Preparation and photoelectrochemical characterization of the Ca2Co2O5, as novel photocatalyst for the H2 photo-production

Ca2Co2O5 was successfully synthesized from nitrate precursors. It crystallizes in the brownmillerite structure and exhibits semiconducting properties. The oxide was analyzed by X-ray diffraction (XRD), TG/DTA thermal analysis, scanning electron microscope (SEM), UV–visible spectroscopy, and electrochemical impedance spectroscopy (EIS). The XRD pattern of a powder calcined at 750 °C shows a single phase of Ca2Co2O5, in agreement with the TG/DTA plots.

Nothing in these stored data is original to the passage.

Relaxed structures: Lu3Ca on amorphous HfSiO4

The learned potential PET-MAD made the oxide and the electrode by melting and quenching. DFT then relaxed the atoms toward forces of 0.1 eV/Å.

A periodic stack of oxide and electrode (Ca9Hf19Lu28O76Si19), relaxed in r2SCAN:
151
Lattice="10.5 0 0 0 10.5 0 0 0 25.7292" pbc="T T T"
O 7.269 7.303 0.12
O 6.55 2.286 0.158
Si 10.089 1.664 0.324
O 1.054 1.002 0.554
O 5.911 9.507 0.69
O 1.949 9.076 0.795
O 5.893 5.085 1.127
Hf 10.436 8.315 1.242
Si 7.066 8.49 1.178
O 3.925 6.859 1.262
Hf 5.759 0.886 1.414
O 0.58 6.426 1.365
O 8.501 9.273 1.383
O 3.393 4.205 1.54
O 3.814 0.97 1.637
O 9.097 1.654 1.613
Hf 7.216 3.713 1.724
O 8.925 4.729 1.653
Si 4.401 5.444 1.814
Si 10.019 5.687 2.338
Hf 2.037 0.123 2.417
O 5.62 2.656 2.595
O 0.169 9.804 2.647
O 9.224 7.138 2.68
O 6.744 7.877 2.686
Hf 3.533 2.71 2.817
O 6.895 0.458 3.033
Hf 8.885 0.193 3.145
O 3.195 9.314 3.424
O 4.58 5.403 3.453
O 0.086 5.189 3.743
Si 8.02 7.682 3.663
O 7.387 4.018 3.826
O 8.583 9.001 4.383
O 1.495 0.706 4.577
O 4.007 1.728 4.702
Ca 6.395 1.952 4.684
O 9.186 1.308 4.776
O 7.853 6.555 4.79
Si 3.165 8.48 4.801
Si 4.538 5.843 5.022
O 1.824 7.562 4.963
Si 7.399 5.033 5.086
O 4.434 7.47 5.089
Hf 1.365 5.555 5.204
Si 2.888 0.806 5.452
O 5.881 5.181 5.676
O 3.306 5.136 5.827
O 3.304 9.755 5.916
Hf 0.166 1.506 6.07
O 0.576 3.903 6.214
O 8.354 4.454 6.248
Ca 9.942 8.47 6.361
O 2.315 1.523 6.81
Si 9.691 4.09 7.089
O 9.531 2.511 7.573
Ca 3.478 3.492 7.669
Ca 2.753 10.086 8.332
Ca 7.721 1.2 8.421
O 9.841 4.99 8.429
Lu 1.124 6.321 8.973
Lu 8.4 6.272 9.684
Ca 10.133 3.186 10.012
Lu 10.195 9.156 10.067
Lu 4.616 6.704 10.277
Lu 6.742 9.06 10.639
Lu 6.252 3.897 10.667
Lu 4.425 1.142 11.301
Lu 2.848 4.157 11.339
Lu 2.716 8.856 11.899
Lu 7.618 1.207 12.16
Lu 1.05 1.189 12.343
Lu 0.348 6.3 12.279
Lu 7.112 6.542 12.844
Lu 8.902 3.774 13.338
Lu 9.313 9.112 13.256
Lu 5.087 3.448 13.642
Lu 5.73 9.47 13.703
Lu 3.865 6.469 13.771
Lu 1.626 3.854 14.495
Lu 3.178 0.72 14.599
Lu 1.507 8.369 14.999
Lu 10.476 1.017 15.429
Lu 7.171 1.755 15.512
Lu 9.764 6.077 15.618
Lu 6.221 5.482 15.98
Lu 8.057 9.02 16.238
O 8.074 6.721 16.872
Ca 4.576 8.96 16.985
Lu 2.55 5.949 17.115
Ca 4.136 2.499 17.661
Lu 0.969 9.408 17.954
O 6.809 8.479 18.185
Si 7.435 6.979 18.343
O 6.245 5.926 18.467
Ca 10.402 3.248 18.557
O 4.886 10.274 19.106
O 5.738 3.361 19.353
O 2.953 6.234 19.395
Hf 4.699 5.128 19.544
O 8.53 6.979 19.518
Hf 6.867 10.092 19.484
O 8.524 3.345 19.948
O 0.518 6.794 19.927
O 10.197 9.202 19.938
O 2.302 9.927 19.863
Si 3.74 0.155 20.194
O 3.458 1.75 20.212
Si 6.95 2.941 20.281

Relaxed point defects in Li2SiTeS2 (Cmc21)

Each is one defect in a periodic cell, named by the atoms that it adds and removes. Nearby atoms may have rearranged, and its site needn't be the most stable one. Unless it was free, the lattice is the bulk crystal's, which may come from another functional.

S in place of one Li atom (Li15S17Si8Te8, charge +2, atomic moments summing to 0.6 μB), relaxed in r2SCAN:
48
Lattice="0 7.0545 -6.6239 0 7.0545 6.6239 11.6717 0 0" pbc="T T T"
Te 0.056 5.84 -4.311
S 9.965 9.306 -4.193
Te 5.904 9.5 -4.068
S 4.067 5.723 -3.974
S 2 9.122 -3.995
S 7.633 5.78 -3.928
Si 11.639 8.249 -3.61
Si 5.862 4.799 -3.438
Li 2.209 4.455 -3.121
Li 9.508 4.49 -3.136
Li 8.112 8.013 -3.037
Li 3.925 7.847 -2.934
Te 11.65 8.292 -1.056
Te 11.506 1.105 -1.02
S 1.742 4.994 -0.857
Te 5.71 4.66 -0.836
S 9.8 4.915 -0.788
Te 5.85 11.733 -0.826
S 1.761 11.85 -0.836
S 9.822 11.947 -0.787
S 7.459 1.227 -0.685
S 7.62 8.354 -0.673
S 4.04 8.355 -0.626
S 3.924 1.19 -0.308
Si 11.613 5.82 -0.306
Si 11.657 12.753 -0.251
Si 5.838 9.28 -0.108
Si 5.852 2.314 0.037
Li 9.331 2.701 0.119
Li 2.181 9.647 0.197
Li 9.433 9.7 0.185
Li 3.566 6.149 0.309
Li 7.941 6.129 0.257
Li 3.607 12.861 0.321
Li 7.969 13.149 0.327
S 2.45 2.411 0.553
Te -0.001 5.951 2.275
Te 5.856 9.427 2.477
S 1.827 9.297 2.593
S 9.888 9.307 2.576
S 4.078 5.826 2.678
S 7.658 5.79 2.651
Si 0.019 8.366 3.003
Si 5.867 4.905 3.234
Li 2.203 4.549 3.413
Li 9.53 4.477 3.449
Li 8.015 8.013 3.528
Li 3.637 8.025 3.557

S in place of one Si atom (Li16S17Si7Te8, charge +2), loosely relaxed in r2SCAN:
48
Lattice="0 7.0545 -6.6239 0 7.0545 6.6239 11.6717 0 0" pbc="T T T"
Te 5.829 9.468 -4.263
Te 0.041 5.867 -4.206
S 4.059 5.769 -4.062
S 7.641 5.766 -4.055
S 1.697 9.226 -3.92
S 9.953 9.202 -3.932
Si 5.848 4.823 -3.527
S 11.666 8.299 -3.399
Li 3.798 7.922 -3.055
Li 7.863 7.92 -3.051
Li 2.355 4.487 -2.962
Li 9.384 4.49 -3.006
Te 5.84 4.657 -0.957
Te 0.002 1.18 -0.883
Te 5.838 11.7 -0.942
S 4.046 1.273 -0.733
S 7.624 1.265 -0.72
Te 11.669 8.128 -0.735
S 4.036 8.321 -0.712
S 7.629 8.315 -0.711
S 1.79 11.883 -0.683
S 9.878 11.887 -0.689
S 1.821 4.757 -0.617
S 9.863 4.758 -0.64
Si 11.67 12.839 -0.259
Si 5.836 2.223 -0.221
Si 0.003 5.638 -0.166
Si 5.835 9.264 -0.197
Li 2.216 2.507 0.172
Li 9.461 2.511 0.158
Li 3.716 6.1 0.232
Li 7.97 6.095 0.228
Li 3.725 13.16 0.182
Li 7.95 13.156 0.192
Li 2.308 9.684 0.257
Li 9.361 9.682 0.253
Te 0.007 6.027 2.409
Te 5.833 9.437 2.369
S 4.038 5.788 2.603
S 7.629 5.787 2.598
S 1.763 9.427 2.622
S 9.867 9.387 2.619
Si 5.834 4.855 3.124
Si 11.658 8.484 3.157
Li 3.669 8.04 3.499
Li 7.985 8.027 3.515
Li 2.201 4.596 3.568
Li 9.47 4.595 3.559

S in place of one Si atom (Li16S17Si7Te8, charge +1, atomic moments summing to 0.6 μB), loosely relaxed in r2SCAN:
48
Lattice="0 7.0545 -6.6239 0 7.0545 6.6239 11.6717 0 0" pbc="T T T"
Te 0.023 5.824 -4.287
Te 5.828 9.458 -4.242
S 9.949 9.275 -4.057
S 4.05 5.776 -4.039
S 7.638 5.775 -4.034
S 1.708 9.286 -4.047
Si 5.844 4.836 -3.514
S 11.666 8.363 -3.483
Li 3.708 7.97 -3.076
Li 7.952 7.971 -3.076
Li 2.257 4.512 -3.005
Li 9.455 4.516 -3.03
Te 0.002 1.106 -0.862
Te 5.839 4.654 -0.942
Te 5.839 11.708 -0.932
S 4.04 1.267 -0.707
S 7.626 1.262 -0.699
S 9.881 4.835 -0.659
S 4.041 8.326 -0.714
S 7.63 8.324 -0.712
S 1.812 11.822 -0.713
S 9.865 11.823 -0.71
S 1.799 4.832 -0.645
Te 0.004 8.224 -0.585
Si 5.834 2.213 -0.202
Si 5.836 9.266 -0.199
Si 0.003 12.744 -0.236
Si 0.002 5.744 -0.107
Li 2.174 2.561 0.111
Li 9.498 2.564 0.097
Li 3.698 6.102 0.223
Li 7.984 6.1 0.223
Li 3.682 13.136 0.196
Li 7.995 13.134 0.202
Li 2.276 9.644 0.297
Li 9.4 9.641 0.298
Te 5.834 9.45 2.373
Te 0.001 5.953 2.464
S 4.041 5.786 2.602
S 7.635 5.778 2.603
S 9.872 9.341 2.683
S 1.776 9.359 2.68
Si 5.836 4.853 3.125
Si 11.664 8.401 3.193
Li 2.189 4.558 3.55
Li 3.675 8.026 3.524
Li 7.984 8.015 3.533
Li 9.488 4.551 3.551

Te in place of one Li atom (Li15S16Si8Te9, charge +1), loosely relaxed in r2SCAN:
48
Lattice="0 7.0545 -6.6239 0 7.0545 6.6239 11.6717 0 0" pbc="T T T"
Te 11.66 5.897 -4.304
S 9.941 9.334 -4.15
Te 5.897 9.485 -4.133
S 4.077 5.748 -4.029
S 7.656 5.789 -3.975
S 1.892 9.212 -3.666
Si 5.873 4.826 -3.488
Si 11.609 8.295 -3.499
Li 2.157 4.459 -3.272
Li 9.519 4.437 -3.175
Li 8.095 8.041 -3.088
Li 3.859 7.872 -2.951
S 1.877 5.235 -0.977
Te 5.84 4.697 -0.888
Te 11.486 8.248 -0.946
Te 5.813 11.724 -0.853
S 9.925 4.737 -0.8
S 7.554 1.23 -0.685
S 7.572 8.299 -0.706
S 1.714 11.747 -0.686
S 9.776 11.769 -0.736
S 4.023 8.339 -0.62
S 3.98 1.363 -0.53
Si 11.63 5.808 -0.282
Si 11.574 12.699 -0.262
Si 5.902 2.311 -0.056
Si 5.819 9.267 -0.125
Li 9.56 2.479 0.076
Li 8.068 6.057 0.221
Li 2.077 9.529 0.193
Li 9.342 9.609 0.235
Li 3.549 13.03 0.243
Li 7.997 13.112 0.26
Li 3.737 6.169 0.371
Te 2.468 3.019 0.608
Te 0.001 5.841 2.29
Te 5.864 9.433 2.457
S 7.631 5.797 2.628
S 9.855 9.238 2.55
S 1.761 9.257 2.569
S 4.053 5.866 2.75
Si 11.643 8.288 3.054
Si 5.846 4.896 3.214
Li 9.47 4.467 3.494
Li 2.202 4.57 3.619
Li 8.027 8.003 3.554
Li 3.61 8.107 3.579
Te 11.64 8.016 5.573

Te in place of one Li atom (Li15S16Si8Te9, charge +3), relaxed in r2SCAN:
48
Lattice="0 7.0545 -6.6239 0 7.0545 6.6239 11.6717 0 0" pbc="T T T"
Te 5.575 9.436 -4.32
S 4.041 5.729 -4.061
Te 11.669 5.902 -4.119
S 7.613 5.788 -3.959
S 9.786 9.328 -3.989
S 1.735 9.26 -3.821
Si 5.834 4.803 -3.521
Si 11.482 8.312 -3.422
Li 2.215 4.53 -3.094
Li 7.909 7.996 -3.062
Li 9.45 4.505 -3.045
Li 3.631 7.795 -2.953
Te 5.961 11.682 -0.955
Te 5.665 4.564 -0.948
Te 0.032 8.273 -0.869
S 4.245 0.997 -0.808
Te 0.144 1.244 -0.8
S 7.776 1.3 -0.719
S 9.81 4.889 -0.677
S 1.738 4.994 -0.685
S 4.122 8.345 -0.704
S 7.737 8.357 -0.706
S 9.931 12.118 -0.706
S 1.829 11.866 -0.649
Si 5.989 2.179 -0.216
Si 5.934 9.258 -0.194
Si 11.531 5.853 -0.085
Si 0.094 12.81 -0.044
Li 7.854 6.111 0.145
Li 3.797 12.89 0.218
Li 9.502 2.714 0.29
Li 3.663 6.245 0.334
Li 2.329 9.661 0.273
Li 9.472 9.792 0.278
Li 8.017 13.215 0.317
Te 2.565 2.602 0.378
Te 5.952 9.439 2.37
S 7.598 5.686 2.504
Te 11.642 5.992 2.474
S 3.994 5.755 2.637
S 9.968 9.339 2.717
S 1.922 9.362 2.656
Si 5.809 4.834 3.112
Si 0.121 8.455 3.103
Li 3.781 8.016 3.366
Li 8.09 7.908 3.472
Li 9.438 4.519 3.587
Li 2.141 4.592 3.611

Te in place of one Li atom (Li15S16Si8Te9, charge -1), loosely relaxed in r2SCAN:
48
Lattice="0 7.0545 -6.6239 0 7.0545 6.6239 11.6717 0 0" pbc="T T T"
Te 11.647 5.85 -4.21
Te 5.771 9.455 -4.172
S 9.827 9.26 -4.053
S 7.657 5.807 -4.006
S 4.079 5.74 -3.944
S 1.719 9.177 -3.911
Si 5.891 4.834 -3.447
Si 11.592 8.311 -3.428
Li 2.238 4.338 -3.145
Relaxed structures from a DFT study of a Ge dangling bond (backed by three Ge) near the interface of Al2O3 on Ge(001)

They can include metastable forms and reference structures, such as a clean host or a free molecule. Learned potentials proposed many of the starting structures, and made any amorphous part.

A reaction's end (Al52Ge96H5O91, net moment 1 μB), relaxed in r2SCAN:
244
Lattice="11.3521 0 0 0 11.3521 0 0.9681 0.4424 29.8057" pbc="T T T"
O 8.528 8.727 0.078
Ge 5.053 10.559 0.439
Ge 2.057 1.951 0.545
Ge 4.407 4.233 0.489
Ge 10.585 4.855 0.597
Ge 7.485 1.432 0.701
Ge 1.061 6.533 0.822
Ge 7.459 7.429 0.834
Ge 9.878 9.691 0.887
Ge 3.37 0.305 1.886
Ge 5.981 2.937 1.93
Ge 0.302 3.028 1.935
Ge 3.089 5.758 1.941
Ge 5.861 8.8 2.006
Ge 8.866 5.811 2.061
Ge 0.25 8.467 2.087
Ge 8.793 0.069 2.192
Ge 1.764 10.121 3.229
Ge 4.481 7.254 3.341
Ge 10.311 1.542 3.406
Ge 7.358 4.408 3.374
Ge 4.64 1.589 3.504
Ge 1.779 4.313 3.462
Ge 10.184 7.207 3.609
Ge 7.356 10.012 3.556
Ge 0.38 0.125 4.798
Ge 8.818 2.97 4.786
Ge 5.951 5.853 4.786
Ge 3.093 8.681 4.769
Ge 5.993 0.136 4.919
Ge 3.184 2.954 4.911
Ge 0.325 5.743 4.865
Ge 8.79 8.643 4.974
Ge 1.706 7.24 6.242
Ge 4.528 10.054 6.248
Ge 1.75 1.528 6.291
Ge 7.432 1.567 6.282
Ge 4.582 4.426 6.27
Ge 10.23 4.361 6.258
Ge 7.357 7.204 6.308
Ge 10.269 10.095 6.267
Ge 8.854 0.154 7.697
Ge 0.293 2.956 7.677
Ge 5.997 2.994 7.683
Ge 3.142 5.833 7.668
Ge 8.82 5.786 7.679
Ge 0.29 8.639 7.682
Ge 5.947 8.657 7.685
Ge 3.153 11.46 7.699
Ge 4.575 1.551 9.104
Ge 10.251 1.565 9.129
Ge 1.714 4.399 9.09
Ge 7.425 4.379 9.108
Ge 4.543 7.244 9.099
Ge 10.219 7.218 9.117
Ge 1.714 10.055 9.087
Ge 7.395 10.076 9.094
Ge 6.019 0.165 10.543
Ge 3.102 2.938 10.51
Ge 8.82 2.966 10.542
Ge 5.997 5.827 10.463
Ge 11.659 5.812 10.544
Ge 3.109 8.645 10.501
Ge 8.792 8.647 10.53
Ge 11.684 11.491 10.5
Ge 4.57 4.397 11.818
Ge 4.519 10.083 11.873
Ge 10.235 10.115 11.884
Ge 1.695 1.524 12.004
Ge 7.445 1.566 12.018
Ge 10.262 4.349 11.958
Ge 7.355 7.216 11.955
Ge 1.706 7.274 11.973
Ge 5.941 3.046 13.308
Ge 3.183 5.781 13.252
Ge 8.833 5.783 13.325
Ge 5.876 8.673 13.303
Ge 11.629 8.769 13.352
Ge 3.149 11.436 13.392
Ge 8.958 11.516 13.416
Ge 11.562 2.866 13.46
Ge 1.81 4.318 14.637
Ge 7.36 10.096 14.603
Ge 4.656 1.498 14.727
Ge 10.196 7.311 14.685
Ge 7.454 4.331 14.776
Ge 4.477 7.214 14.752
Ge 1.645 10.161 14.916
Ge 10.129 1.629 15.151
Ge 11.769 5.884 15.828
Ge 6.457 0.501 15.98
Ge 6.261 6.066 15.986
Ge 8.562 8.582 16.029
Ge 3.112 2.798 16.102
Ge 2.778 8.367 16.15
Ge 7.937 2.482 16.371
Ge 0.57 0.444 16.567
O 7.465 7.248 16.679
O 1.493 7.066 16.828
H 11.047 5.191 16.997
O 1.771 1.915 17.09
O 6.373 3.145 17.379
O 9.101 9.507 17.383
H 5.953 11.521 17.372
O 3.577 9.13 17.47
O 3.579 3.558 17.648
O 5.771 5.857 17.717
O 8.702 2.332 18.061
O 11.711 11.004 18.088
O 6.473 9.162 18.199
Al 5.244 4.232 18.392
Al 6.597 7.354 18.539
Al 1.841 3.15 18.568
Al 0.987 6.765 18.586
Al 4.779 9.182 18.688
O 1.679 5.094 18.817
Al 7.043 2.42 18.977
O 11.41 3.063 18.981
Al 8.34 9.379 18.986
O 5.765 1.293 19.233
O 1.267 8.328 19.203
O 10.745 6.213 19.33
O 8.133 7.582 19.391
Al 11.692 9.784 19.383
Al 9.865 2.226 19.531
O 5.055 7.682 19.576
O 6.609 3.963 19.733
O 4.36 4.779 19.828
O 10.056 9.171 19.838
O 4.449 10.399 19.928
Al 11.199 4.585 20.03
O 7.697 10.663 20.048
O 2.486 3.014 20.226
Al 6.013 11.301 20.22
O 8.101 1.892 20.349
Al 2.704 4.93 20.336
Al 9.777 7.441 20.321
O 10.257 0.702 20.555
O 9.764 3.745 20.681
O 1.35 10.703 20.699
Al 5.616 4.43 21.133
O 2.955 6.575 21.096
Al 3.088 10.479 21.088
Al 8.541 0.322 21.345
O 1.053 4.972 21.292
Al 4.523 7.501 21.266
Al 8.4 3.128 21.602
Al 11.612 0.446 21.653
O 5.646 6.126 21.704
O 11.162 7.388 21.718
O 8.767 6.978 21.815
Al 2.719 2.394 21.871
Al 1.391 6.623 21.929
O 3.437 0.657 22.021
O 3.503 8.995 22.006
O 6.251 11.523 21.999
O 4.564 3.299 22.063
O 6.234 8.514 22.113
O 0.957 1.903 22.327
O 7.258 4.216 22.346
Al 7.065 6.98 22.283
O 8.811 1.68 22.577
O 8.489 10.345 22.674
Al 10.03 7.111 23.048
Al 4.894 0.603 23.068
Al 6.747 9.875 23.108
O 11.26 10.897 23.16
O 2.571 3.256 23.5
O 1.7 6.729 23.598
Al 4.294 3.462 23.809
Al 3.839 9.068 23.762
O 5.097 10.379 23.875
Al 0.896 2.692 24.047
O 7.385 6.441 23.956
Al 9.743 10.259 23.964
Al 7.102 4.588 24.103
O 10.373 5.793 24.228
O 9.995 8.465 24.171
O 4.821 1.832 24.32
Al 8.853 1.837 24.29
O 4.42 7.596 24.387
O 10.286 2.893 24.453
O 5.296 4.773 24.53
O 7.363 2.765 24.585
O 2.576 10.024 24.642
Al 1.036 10.916 24.564
Al 12.118 5.932 24.727
O 7.127 9.123 24.836
O 9.02 11.571 25.001
O 1.314 1.237 25.056
O 0.862 4.244 25.181
Al 9.925 4.41 25.376
Al 4.887 6.34 25.439
Al 7.622 7.47 25.377
O 11.207 10.069 25.595
O 8.154 4.716 25.683
Al 10.697 8.274 25.921
Al 5.168 1.474 26.061
O 6.575 0.388 26.187
O 11.994 6.975 26.163
Al 7.297 3.244 26.341
Al 6.413 9.98 26.274
O 9.032 7.638 26.408
Al 3.243 10.153 26.366
O 3.713 0.588 26.465
O 6.32 6.883 26.472
O 2.74 3.102 26.68
O 3.752 5.866 26.721
Al 8.387 11.673 26.739
Al 2.11 1.436 26.768
O 5.647 2.984 26.829
O 8.523 2.155 26.915
Al 0.932 3.838 26.949
O 2.756 8.507 26.945
O 4.874 9.608 26.962
O 10.451 4.138 27.068
O 1.682 10.975 27.232
Al 2.161 6.836 27.265
O 7.914 9.962 27.317
O 11.895 2.179 27.452
Al 11.258 10.554 27.454
Al 3.467 4.34 27.642
O 9.972 11.726 27.599
O 10.702 8.882 27.656
Al 10.127 2.238 27.792
O 1.758 5.093 27.885
H 10.31 5.329 28.032
Al 8.958 8.658 27.961
H 10.938 6.768 28.209
Al 6.352 6.824 28.284
Al 3.845 8.624 28.443
O 10.404 6.114 28.685
O 6.238 5.177 28.866
O 7.91 7.52 28.909
H 5.589 10.491 28.896
O 2.558 1.384 28.992
O 2.469 7.373 28.968
Al 2.12 11.053 29.006
O 5.167 7.74 29.073
O 11.76 10.772 29.306
O 9.603 2.628 29.434
O 3.955 3.766 29.377
O 3.302 9.951 29.448
O 7.344 0.744 29.668

A reaction's end (Al52Ge96H5O91, net moment 1 μB), relaxed in r2SCAN:
244
Lattice="11.3521 0 0 0 11.3521 0 0.9681 0.4424 29.8057" pbc="T T T"
O 8.433 8.748 0.056
Ge 5.049 10.563 0.425
Ge 2.06 1.941 0.504
Ge 4.413 4.274 0.457
Ge 7.499 1.434 0.688
Ge 10.527 4.991 0.723
Ge 1.081 6.584 0.827
Ge 9.772 9.638 0.784
Ge 7.111 7.018 0.876
H 6.041 5.852 1.131
Ge 0.249 3.038 1.819
Ge 3.358 0.311 1.885
Ge 6.011 2.99 1.925
Ge 3.093 5.784 1.958
Ge 5.914 8.805 1.952
Ge 0.206 8.521 2.064
Ge 8.799 0.045 2.179
Ge 8.852 5.921 2.19
Ge 1.74 10.147 3.208
Ge 4.474 7.323 3.315
Ge 10.277 1.577 3.358
Ge 1.712 4.341 3.4
Ge 7.373 4.426 3.409
Ge 4.632 1.634 3.466
Ge 7.332 10.037 3.532
Ge 10.197 7.297 3.656
Ge 0.358 0.167 4.774
Ge 8.807 2.979 4.809
Ge 5.92 5.885 4.775
Ge 3.066 8.707 4.768
Ge 5.971 0.169 4.903
Ge 3.131 2.985 4.869
Ge 0.314 5.776 4.877
Ge 8.761 8.697 5.001
Ge 4.54 4.457 6.234
Ge 1.697 7.265 6.243
Ge 4.509 10.084 6.233
Ge 1.73 1.555 6.275
Ge 7.411 1.578 6.282
Ge 10.221 4.383 6.258
Ge 7.333 7.223 6.302
Ge 10.249 10.148 6.262
Ge 3.136 0.134 7.694
Ge 8.834 0.181 7.716
Ge 0.286 2.981 7.683
Ge 5.962 3.02 7.663
Ge 8.802 5.807 7.68
Ge 3.128 5.856 7.676
Ge 0.27 8.672 7.676
Ge 5.927 8.683 7.683
Ge 4.559 1.573 9.097
Ge 10.237 1.593 9.131
Ge 1.706 4.42 9.093
Ge 7.398 4.399 9.094
Ge 10.202 7.244 9.11
Ge 4.531 7.266 9.098
Ge 1.699 10.08 9.08
Ge 7.379 10.091 9.096
Ge 6.001 0.184 10.544
Ge 11.67 0.161 10.505
Ge 3.094 2.959 10.518
Ge 8.798 2.99 10.543
Ge 5.984 5.848 10.468
Ge 11.644 5.835 10.543
Ge 3.094 8.666 10.504
Ge 8.778 8.666 10.539
Ge 4.563 4.414 11.823
Relaxed structures: ZnSe

In ZnSe, a fraction x of the Zn atoms was replaced by Mg. Every composition used one cell of 8 atoms with 4 of these sites, and the atoms and the lattice relaxed.

MgZnSe2 (P-4m2), relaxed in WC (Quantum ESPRESSO):
{"group": "P-4m2", "cell": {"a": 4.076, "c": 5.827}, "sites": [["Mg", "1a", 0, 0, 0], ["Se", "2g", 0, 0.5, 0.2645], ["Zn", "1c", 0.5, 0.5, 0.5]]}

Mg3ZnSe4 (P-43m), relaxed in WC (Quantum ESPRESSO):
{"group": "P-43m", "cell": {"a": 5.864}, "sites": [["Mg", "3d", 0, 0, 0.5], ["Se", "4e", 0.2575, 0.2575, 0.2575], ["Zn", "1b", 0.5, 0.5, 0.5]]}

A direct gap of 0.72 eV was revealed from the diffuse reflectance spectroscopy. The electrical conductivity follows an exponential lawσ = σo exp{-0.10 eV/kT}. The photoelectrochemistry was undertaken and assessed for the hydrogen formation under visible light. The p-type conduction was demonstrated from the Mott–Schottky plot (C−2 vs. the applied potential); a flat band potential (Efb) of 0.07 VSCE and a hole density (ND) of 5.36 × 1019 cm−3 were determined in Na2SO4 (0.1 M) solution. Ca2Co2O5 was employed with success for H2 production under visible-light irradiation, since the conduction-band potential (-0.63 VSCE) is cathodically located with respect to the H2O/H2 couple, at neutral pH. A liberation rate of 22 µmol g−1 min−1 and a quantum yield of 0.18% were achieved under a light flux of 29 mW cm−2.